That's certainly one way to create space on the perimeter. And as Harden told Tim MacMahon of ESPN, consistent innovation and improvement remain his goal:
"I'm always trying to be creative. I'm always trying to get better—at basketball, life, business-wise. I'm always trying to find ways to be impactful. With basketball, you have to be creative. This is my 11th year, and every single year I want to get better. I don't want to stay the same. You've got to find ways to keep growing."
Harden is still perfecting the move, however, and told MacMahon he isn't sure he's confident enough in the shot to bust it out in an actual NBA game:
"I'm not sure; it's something that I work on. But you know how Mike [Jordan] has his fadeaway and Dirk [Nowitzki] has his one-leg and [Kareem Abdul-Jabbar] had the sky hook, I want my stepback to be one of those moves that last forever.
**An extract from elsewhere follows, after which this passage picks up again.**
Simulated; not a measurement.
{"formula": "MgMn3Cl8", "space_group": "R-3m", "property": "band gap and magnetic moments under pressure", "method": {"name": "r²SCAN+U+rVV10 (U = 1.7 eV on Mn), from cells of slightly less and more volume with the shape and atoms relaxed, at 0 K", "program": "dft", "known_error": "In our tests of r²SCAN on nine mostly stiff crystals without moments, the gap's dE/d ln V was on average 1.0 eV from the measured one and its dE/dP 7 meV per GPa, though a soft crystal's error per GPa can be many times that, and those tests say nothing of a magnet's slopes."}, "notes": ["Its molecules, chains or layers are only weakly bound to one another, so the modulus, and any slope per GPa, is rough.", "The remaining notes are on the crystal's structure and ground state.", "In our tests on five chlorides and bromides, the gap in r²SCAN with a U was up to 1.5 eV too narrow.", "r²SCAN+U+rVV10 can choose the wrong magnetic order, or give one to a crystal that really has none."], "values": {"gap_slope_with_pressure_meV_per_GPa": -65.4, "gap_slope_with_log_volume_eV": 1.36, "least_direct_gap_slope_with_log_volume_eV": 1.36, "log_moment_slope_with_log_volume": 0.01, "hydrostatic_bulk_modulus_GPa": 20.8}, "structure": {"cell": {"a": 7.35, "c": 17.452}, "sites": [["Mg", "3a", 0, 0, 0], ["Mn", "9e", 0.5, 0, 0], ["Cl", "6c", 0, 0, 0.2536], ["Cl", "18h", 0.1645, 0.8355, 0.0792]], "relaxed_in": "r²SCAN+U+rVV10 (U = 1.7 eV on Mn)", "starting_structure": "a calculated one from the Alexandria database"}, "ground_state": {"method": "r²SCAN+U+rVV10", "program": "dft", "energy_above_hull_meV_per_atom": 1, "band_gap_eV": 4.07, "magnetic_order": "antiferromagnetic"}, "notes_on_the_results": {"notes": ["With 2% less and more volume (steps of 0.02 in ln V), and the shape and atoms relaxed, in the same magnetic order, the pressure changes by +0.46 and −0.37 GPa, which is a bulk modulus of 20.8 GPa. Each 1% of volume changes a by 0.15% and c by 0.69%.", "The r²SCAN+U+rVV10 gap changes by −28 meV when squeezed and by +26 meV when stretched, so dE/d ln V is 1.36 eV and dE/dP is −65.4 meV per GPa.", "The gap stays direct, so the least direct gap has nearly the same slope.", "The integral of the spin density's size, which is 1.25 μB per atom, changes by −0.02% when squeezed and by +0.02% when stretched, so d ln m/d ln V is 0.01.", "The remaining notes are on the crystal's structure and ground state.", "The crystal's relaxation began in space group C2/m with 12 atoms in the primitive cell, and ended within 0.03 Å of the higher symmetry of space group R-3m."]}, "run_times": {"this_property": ["r²SCAN+U+rVV10 relaxation in a fixed cell, 9 runs (24 atoms, 75 k-points, spin-polarised): from 18 s (1 step) to 59 s (4 steps) on 16 vCPUs (Intel Xeon), summing to 5.3 min.", "r²SCAN+U+rVV10 single point with band energies, 3 runs (24 atoms, 75 k-points, bands at 14 k-points, spin-polarised): 23 to 37 s each on 16 vCPUs (Intel Xeon), summing to 87 s.", "Together these used 1.8 vCPU-hours."]}}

So when I travel around the world and I see little kids that [say], 'Hey James, I got a stepback!'—I love to see that.
"It's me being a creator and me being an innovator and paving the way in basketball in my own way, doing it how I want to do it, and that's what it's all about. As a little kid playing in these parks, that's what I imagined, that's what I dreamed of. Now it's coming to reality, so it's pretty cool."
Harden's step-back is the stuff of legend, even if it sometimes veers into the realm of blatant traveling violations.
The fact that Harden is fine-tuning even more ways to create open looks for himself is scary news for the rest of the NBA. Harden was already borderline unguardable, averaging 36.1 points, 7.5 assists and 6.6 rebounds per game in the 2018-19 season, shooting 44.2 percent from the field and 36.8 percent from three while taking 24.5 shots per game.
In most seasons, he would have been the no-brainer MVP selection, though Giannis Antetokounmpo was brilliant in his own right and snagged the award. But if Harden starts dropping one-footed step-back threes on teams, well, he may end up claiming his second MVP trophy in the process.